The necklace was very precious, although not in monetary terms, because hanging from the chain was an irreplaceable heirloom: the identity tag of his grandfather who was killed on August 8th 1918 in the Battle of Amiens.
The story of his grandfather is a tragic one.
He emigrated from Norfolk to Canada in search of work in 1912 and as a 19-year-old was among the first to sign up at the start of WW1. After being gassed, he was sent to back to the UK to recover and it was there that he fell in love and married.
He was sent back to the frontline and never met his son who was born in 1917 because he was killed in the one of the last German offensives of the war when he led his platoon over the top at Amiens.

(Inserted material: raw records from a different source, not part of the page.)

Relaxed structures: GeO2

One point defect at a time was put into GeO2: O vacancy; O interstitial; H interstitial. The perfect cell has 24 atoms. Its lattice was held, and the atoms relaxed.

A neutral H interstitial in GeO2 (Pbcn), 24-atom cell, relaxed in PBEsol (GPAW):
25
Lattice="-4.3329 0 -4.8054 4.3329 0 -4.8054 4.3329 -5.3539 0" pbc="T T T"
Ge 2.087 -3.546 -8.439
Ge -0.038 -0.873 -8.405
O 5.315 -4.796 -7.577
O 1.127 -2.118 -7.565
H 4.196 -2.737 -7.18
O 3.271 -3.259 -6.84
O -1.062 -0.617 -6.82
Ge 4.335 -4.619 -5.976
Ge 2.1 -1.828 -5.972
O 1.163 -3.312 -5.206
O 5.422 -3.295 -5.189
O -3.369 -0.625 -5.177
O 0.977 -0.621 -5.135
O 3.275 -4.778 -4.431
O 7.618 -4.766 -4.405
O -1.187 -2.104 -4.405
O 3.097 -2.088 -4.385
Ge 2.139 -3.557 -3.6
Ge -0.082 -0.802 -3.59
O 5.315 -4.779 -2.758
O 0.993 -2.142 -2.746
O 3.122 -3.28 -2.014
O -1.068 -0.608 -1.997
Ge 4.286 -4.52 -1.178
Ge 2.138 -1.849 -1.169

Relaxed crystal structures

Pr2InTe (Cmcm), relaxed in r2SCAN+rVV10:
{"group": "Cmcm", "cell": {"a": 4.663, "b": 24.614, "c": 4.456}, "sites": [["Pr", "4c", 0, 0.0643, 0.25], ["Pr", "4c", 0, 0.3228, 0.25], ["In", "4c", 0, 0.4591, 0.25], ["Te", "4c", 0, 0.1923, 0.25]]}

Pr2InTe (R-3m), relaxed in r2SCAN+rVV10:
{"group": "R-3m", "cell": {"a": 4.346, "c": 24.157}, "sites": [["In", "3a", 0, 0, 0], ["Te", "3b", 0, 0, 0.5], ["Pr", "6c", 0, 0, 0.2491]]}

ErInTe2 (R-3m), relaxed in r2SCAN+rVV10:
{"group": "R-3m", "cell": {"a": 4.344, "c": 24.106}, "sites": [["Er", "3a", 0, 0, 0], ["In", "3b", 0, 0, 0.5], ["Te", "6c", 0, 0, 0.2606]]}

PbInTe2 (R-3m), relaxed in r2SCAN+rVV10:
{"group": "R-3m", "cell": {"a": 4.439, "c": 22.387}, "sites": [["Pb", "3a", 0, 0, 0], ["In", "3b", 0, 0, 0.5], ["Te", "6c", 0, 0, 0.2456]]}

Relaxed crystal structures

Hf5N2 (R-3m), relaxed in r2SCAN:
{"group": "R-3m", "cell": {"a": 3.207, "c": 38.887}, "sites": [["Hf", "3a", 0, 0, 0], ["Hf", "6c", 0, 0, 0.1335], ["Hf", "6c", 0, 0, 0.2667], ["N", "6c", 0, 0, 0.4335]]}

Ca8N5 (F-43m), relaxed in r2SCAN:
{"group": "F-43m", "cell": {"a": 10.195}, "sites": [["Ca", "16e", 0.1349, 0.1349, 0.1349], ["Ca", "16e", 0.6093, 0.6093, 0.6093], ["N", "4a", 0, 0, 0], ["N", "16e", 0.3776, 0.3776, 0.3776]]}

Ca8N5 (C2/m), relaxed in r2SCAN:
{"group": "C2/m", "cell": {"a": 12.508, "b": 7.215, "c": 6.347, "beta": 110.57}, "sites": [["Ca", "4i", 0.8911, 0, 0.2697], ["Ca", "4i", 0.3787, 0, 0.3248], ["Ca", "8j", 0.125, 0.225, 0.2891], ["N", "2a", 0, 0, 0], ["N", "4i", 0.256, 0, 0.5358], ["N", "4h", 0, 0.2542, 0.5]]}

Relaxed structures: Ti3Co3Ge2Si

In Ti3Co3Ge2Si, one Ge atom in 6 (next to 6 Co and 3 Ti) was replaced by Al, Ga or Pb. All runs used one cell of 27 atoms, in which the atoms and the lattice relaxed.

Ti3Co3Ge2Si (P3), relaxed in r2SCAN (VASP):
{"group": "P3", "cell": {"a": 6.056, "c": 3.75}, "sites": [["Co", "3d", 0.2498, 0.0097, 0.9996], ["Ge", "1a", 0, 0, 0.4996], ["Ge", "1b", "1/3", "2/3", 0.0003], ["Si", "1c", "2/3", "1/3", 0.0003], ["Ti", "3d", 0.4409, 0.4345, 0.5003]]}

Al substituting for Ge (next to 6 Co and 3 Ti) in Ti3Co3Ge2Si (P3), 1 in 6, relaxed in r2SCAN (VASP):
{"group": "R3", "cell": {"a": 10.46, "c": 11.336}, "sites": [["Al", "3a", 0, 0, 0.1665], ["Co", "9b", 0.1625, 0.0858, 0.9983], ["Co", "9b", 0.1626, 0.0858, 0.3348], ["Co", "9b", 0.1631, 0.0864, 0.6666], ["Ge", "3a", 0, 0, 0.5005], ["Ge", "3a", 0, 0, 0.8327], ["Ge", "9b", 0.0001, 0.3334, 0.6668], ["Si", "9b", 0, 0.6669, 0.0001], ["Ti", "9b", 0.0355, 0.5208, 0.5002], ["Ti", "9b", 0.0378, 0.5219, 0.8335], ["Ti", "9b", 0.039, 0.5227, 0.1665]]}

Al substituting for Ge (next to 6 Co and 3 Ti) in Ti3Co3Ge2Si (P3), 1 in 6, relaxed in PBEsol (VASP):
{"group": "R3", "cell": {"a": 10.415, "c": 11.277}, "sites": [["Al", "3a", 0, 0, 0.1664], ["Co", "9b", 0.1623, 0.0855, 0.9979], ["Co", "9b", 0.1625, 0.0855, 0.3349], ["Co", "9b", 0.163, 0.0861, 0.6666], ["Ge", "3a", 0, 0, 0.5007], ["Ge", "3a", 0, 0, 0.8325], ["Ge", "9b", 0.0003, 0.3335, 0.6668], ["Si", "9b", 0.0004, 0.6667, 0.6668], ["Ti", "9b", 0.0358, 0.5206, 0.5003], ["Ti", "9b", 0.0372, 0.5214, 0.8337], ["Ti", "9b", 0.0392, 0.5225, 0.1664]]}

Ga substituting for Ge (next to 6 Co and 3 Ti) in Ti3Co3Ge2Si (P3), 1 in 6, relaxed in r2SCAN (VASP):
{"group": "R3", "cell": {"a": 10.471, "c": 11.305}, "sites": [["Co", "9b", 0.163, 0.0863, 0.3353], ["Co", "9b", 0.1631, 0.0862, 0.9978], ["Co", "9b", 0.1632, 0.0864, 0.6664], ["Ga", "3a", 0, 0, 0.1666], ["Ge", "3a", 0, 0, 0.5008], ["Ge", "3a", 0, 0, 0.8323], ["Ge", "9b", 0.0001, 0.3336, 0.0001], ["Si", "9b", 0.0001, 0.6669, 0.3334], ["Ti", "9b", 0.038, 0.5221, 0.5001], ["Ti", "9b", 0.04, 0.5232, 0.1671], ["Ti", "9b", 0.0411, 0.5237, 0.8332]]}

Pb substituting for Ge (next to 6 Co and 3 Ti) in Ti3Co3Ge2Si (P3), 1 in 6, relaxed in r2SCAN (VASP):
{"group": "R3", "cell": {"a": 10.536, "c": 11.518}, "sites": [["Co", "9b", 0.1626, 0.086, 0.6659], ["Co", "9b", 0.1687, 0.0894, 0.9837], ["Co", "9b", 0.1701, 0.0902, 0.3459], ["Ge", "3a", 0, 0, 0.5031], ["Ge", "3a", 0, 0, 0.8278], ["Ge", "9b", 0.0011, 0.3362, 0.3345], ["Pb", "3a", 0, 0, 0.1649], ["Si", "9b", 0.0014, 0.665, 0.3344], ["Ti", "9b", 0.0203, 0.5134, 0.8339], ["Ti", "9b", 0.0374, 0.5215, 0.1657], ["Ti", "9b", 0.0385, 0.5226, 0.5041]]}

Pb substituting for Ge (next to 6 Co and 3 Ti) in Ti3Co3Ge2Si (P3), 1 in 6, relaxed in PBEsol (VASP):
{"group": "R3", "cell": {"a": 10.478, "c": 11.467}, "sites": [["Co", "9b", 0.1624, 0.0856, 0.666], ["Co", "9b", 0.168, 0.0888, 0.9842], ["Co", "9b", 0.1694, 0.0895, 0.3457], ["Ge", "3a", 0, 0, 0.5033], ["Ge", "3a", 0, 0, 0.8278], ["Ge", "9b", 0.0011, 0.3362, 0.3344], ["Pb", "3a", 0, 0, 0.1649], ["Si", "9b", 0.0014, 0.665, 0.3343], ["Ti", "9b", 0.0202, 0.513, 0.8338], ["Ti", "9b", 0.0373, 0.5212, 0.1655], ["Ti", "9b", 0.0381, 0.522, 0.504]]}

Relaxed structures: ScNi2Al2

In ScNi2Al2, one Sc atom in 8 was replaced by Lu or Ta. All runs used one cell of 40 atoms, in which the atoms and the lattice relaxed.

ScNi2Al2 (P4/nmm), relaxed in PBEsol:
{"group": "P4/nmm", "origin": 2, "cell": {"a": 3.778, "c": 10.396}, "sites": [["Al", "2b", 0.25, 0.75, 0.5], ["Al", "2c", 0.25, 0.25, 0.8665], ["Ni", "2a", 0.25, 0.75, 0], ["Ni", "2c", 0.25, 0.25, 0.644], ["Sc", "2c", 0.25, 0.25, 0.2604]]}

Lu substituting for Sc in ScNi2Al2 (P4/nmm), 1 in 8, relaxed in r2SCAN:
{"group": "I4mm", "cell": {"a": 7.635, "c": 20.68}, "sites": [["Al", "2a", 0, 0, 0.4324], ["Al", "2a", 0, 0, 0.9351], ["Al", "4b", 0, 0.5, 0.4336], ["Al", "8c", 0.2463, 0.2463, 0.5658], ["Al", "8d", 0, 0.2499, 0.751], ["Al", "8d", 0, 0.251, 0.2499], ["Lu", "2a", 0, 0, 0.1275], ["Ni", "2a", 0, 0, 0.3204], ["Ni", "2a", 0, 0, 0.8225], ["Ni", "4b", 0, 0.5, 0.3217], ["Ni", "8c", 0.2475, 0.2475, 0.6786], ["Ni", "8d", 0, 0.2492, 0.4986], ["Ni", "8d", 0, 0.2512, 0.0008], ["Sc", "2a", 0, 0, 0.6314], ["Sc", "4b", 0, 0.5, 0.1301], ["Sc", "8c", 0.2499, 0.2499, 0.8703]]}

Lu substituting for Sc in ScNi2Al2 (P4/nmm), 1 in 8, relaxed in PBEsol:
{"group": "I4mm", "cell": {"a": 7.579, "c": 20.762}, "sites": [["Al", "2a", 0, 0, 0.4317], ["Al", "2a", 0, 0, 0.9347], ["Al", "4b", 0, 0.5, 0.4331], ["Al", "8c", 0.2459, 0.2459, 0.5663], ["Al", "8d", 0, 0.2499, 0.7511], ["Al", "8d", 0, 0.251, 0.2498], ["Lu", "2a", 0, 0, 0.1275], ["Ni", "2a", 0, 0, 0.3206], ["Ni", "2a", 0, 0, 0.8229], ["Ni", "4b", 0, 0.5, 0.322], ["Ni", "8c", 0.2474, 0.2474, 0.6783], ["Ni", "8d", 0, 0.2491, 0.4985], ["Ni", "8d", 0, 0.2513, 0.0009], ["Sc", "2a", 0, 0, 0.6317], ["Sc", "4b", 0, 0.5, 0.1303], ["Sc", "8c", 0.2499, 0.2499, 0.8702]]}

Ta substituting for Sc in ScNi2Al2 (P4/nmm), 1 in 8, relaxed in r2SCAN:
{"group": "I4mm", "cell": {"a": 7.581, "c": 20.653}, "sites": [["Al", "2a", 0, 0, 0.4364], ["Al", "2a", 0, 0, 0.9315], ["Al", "4b", 0, 0.5, 0.4337], ["Al", "8c", 0.2429, 0.2429, 0.0673], ["Al", "8d", 0, 0.2478, 0.251], ["Al", "8d", 0, 0.2494, 0.7469], ["Ni", "2a", 0, 0, 0.3241], ["Ni", "2a", 0, 0, 0.8199], ["Ni", "4b", 0, 0.5, 0.3207], ["Ni", "8c", 0.2417, 0.2417, 0.1779], ["Ni", "8d", 0, 0.2477, 0.9986], ["Ni", "8d", 0, 0.252, 0.5026], ["Sc", "2a", 0, 0, 0.6282], ["Sc", "4b", 0, 0.5, 0.1291], ["Sc", "8c", 0.2487, 0.2487, 0.8699], ["Ta", "2a", 0, 0, 0.136]]}

Ta substituting for Sc in ScNi2Al2 (P4/nmm), 1 in 8, relaxed in PBEsol:
{"group": "I4mm", "cell": {"a": 7.49, "c": 20.939}, "sites": [["Al", "2a", 0, 0, 0.4367], ["Al", "2a", 0, 0, 0.9305], ["Al", "4b", 0, 0.5, 0.433], ["Al", "8c", 0.2423, 0.2423, 0.0677], ["Al", "8d", 0, 0.2473, 0.2515], ["Al", "8d", 0, 0.2499, 0.7467], ["Ni", "2a", 0, 0, 0.3261], ["Ni", "2a", 0, 0, 0.8203], ["Ni", "4b", 0, 0.5, 0.3217], ["Ni", "8c", 0.2406, 0.2406, 0.1769], ["Ni", "8d", 0, 0.2477, 0.9982], ["Ni", "8d", 0, 0.253, 0.503], ["Sc", "2a", 0, 0, 0.628], ["Sc", "4b", 0, 0.5, 0.1297], ["Sc", "8c", 0.2491, 0.2491, 0.8695], ["Ta", "2a", 0, 0, 0.1359]]}
Relaxed structures: P4/mmm FeNi(101) on Fddd TiSi2(010)

2 cells of FeNi(101) on 1 of TiSi2(010), with [010] along [100]; the film is strained by −1.7% and −4.4% in the plane and +3.4% along its normal. The learned potential PET-MAD placed the film on the substrate, for up to three pairs of terminations. DFT then relaxed up to 6 Å on each side of the interface, with the rest of the substrate held and the rest of the film rigid, and the same atoms of each slab alone.

The interface (12 Fe, 12 Ni, 12 Si and 6 Ti atoms), relaxed in r2SCAN+rVV10:
42
Lattice="4.7772 0 0 2.3886 4.2541 0 0 0 38.4" pbc="T T F"
Si 3.573 2.115 7.467
Ti 2.394 4.252 8.001
Si 5.971 2.13 8.743
Si 2.391 0 9.146
Ti 3.581 2.128 10.074
Si 4.777 0.001 10.757
Si 5.968 2.126 11.314
Ti 2.389 0.001 12.047
Si 3.583 2.127 12.772
Si 0 0 13.393
Ti 1.198 2.125 14.146
Si 4.779 4.252 14.825
Si 3.587 2.118 15.43
Ti 7.161 4.247 16.187
Si 1.216 2.118 16.882
Si 2.285 0.008 17.488
Ti 3.688 2.027 18.207
Si 6.761 3.838 18.741
Fe 1.762 0.805 20.036
Ni 5.317 2.95 20.387
Fe 4.148 0.866 20.637
Ni 2.946 2.946 20.555
Fe 1.666 2.106 22.436
Ni 2.86 0.024 22.508
Ni 0.49 0.03 22.586
Fe 4.064 2.183 22.617
Ni 2.857 1.418 24.604
Ni 5.258 1.425 24.623
Fe 6.449 3.542 24.582
Fe 4.063 3.554 24.654
Fe 1.668 0.666 26.688
Fe 4.057 0.666 26.688
Ni 2.862 2.793 26.688
Ni 5.251 2.793 26.688
Fe 1.668 2.082 28.797
Fe 4.057 2.082 28.797
Ni 2.862 4.209 28.797
Ni 5.251 4.209 28.797
Ni 2.862 1.372 30.906
Ni 5.251 1.372 30.906
Fe 4.057 3.499 30.906
Fe 6.445 3.499 30.906

The strained slab of P4/mmm FeNi(101) alone (12 Fe and 12 Ni atoms), relaxed in r2SCAN+rVV10:
24
Lattice="4.7772 0 0 2.3886 4.2541 0 0 0 24" pbc="T T F"
Fe 1.267 0.802 6.797
Fe 3.656 0.802 6.797
Ni 2.462 2.942 6.888
Ni 4.851 2.942 6.888
Ni 2.459 0.201 8.878
Ni 4.848 0.201 8.878
Fe 3.652 2.321 8.936
Fe 6.04 2.321 8.936
Ni 2.448 1.585 10.986
Ni 4.837 1.585 10.986
Fe 3.642 3.72 10.989
Fe 6.031 3.72 10.989
Fe 1.248 0.814 13.054
Fe 3.637 0.814 13.054
Ni 2.442 2.941 13.054
Ni 4.831 2.941 13.054
Ni 2.442 0.104 15.163
Ni 4.831 0.104 15.163
Fe 3.637 2.231 15.163
Fe 6.025 2.231 15.163
Ni 2.442 1.52 17.272
Ni 4.831 1.52 17.272
Fe 3.637 3.647 17.272
Fe 6.025 3.647 17.272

“The ID was worn on the wrist in those days and was snapped in two, to prevent anyone else using it,” explains Slaughter. “I inherited it some 40 years ago, had it spliced back and have worn it ever since.”
“The tag measures 1.5 x 1 inch and is engraved with his name, JWW Slaughter, 5th Canadian Batt, his number. He crossed out Sgt and wrote Lt after he was commissioned in the field by the Commander-in-Chief Earl Haig.”
“It means a great deal and is irreplaceable,” said Slaughter. “It is especially significant because it is the 100th anniversary of the ending of WW1 this year and in two months will be the 100th anniversary of his death.”
This is a sample of the type of tag lost:
Slaughter, who is a former GB International parachutist and represented Great Britain in World and European Championships, also had a St Christopher medallion, a gold cricketer and a parachute attached to the necklace.
A photo of Paul Slaughter in his parachuting days.
“I know this is a long shot, but one never knows,” he said.
He hopes that by sharing the story, someone who may have found the necklace might be moved to return it.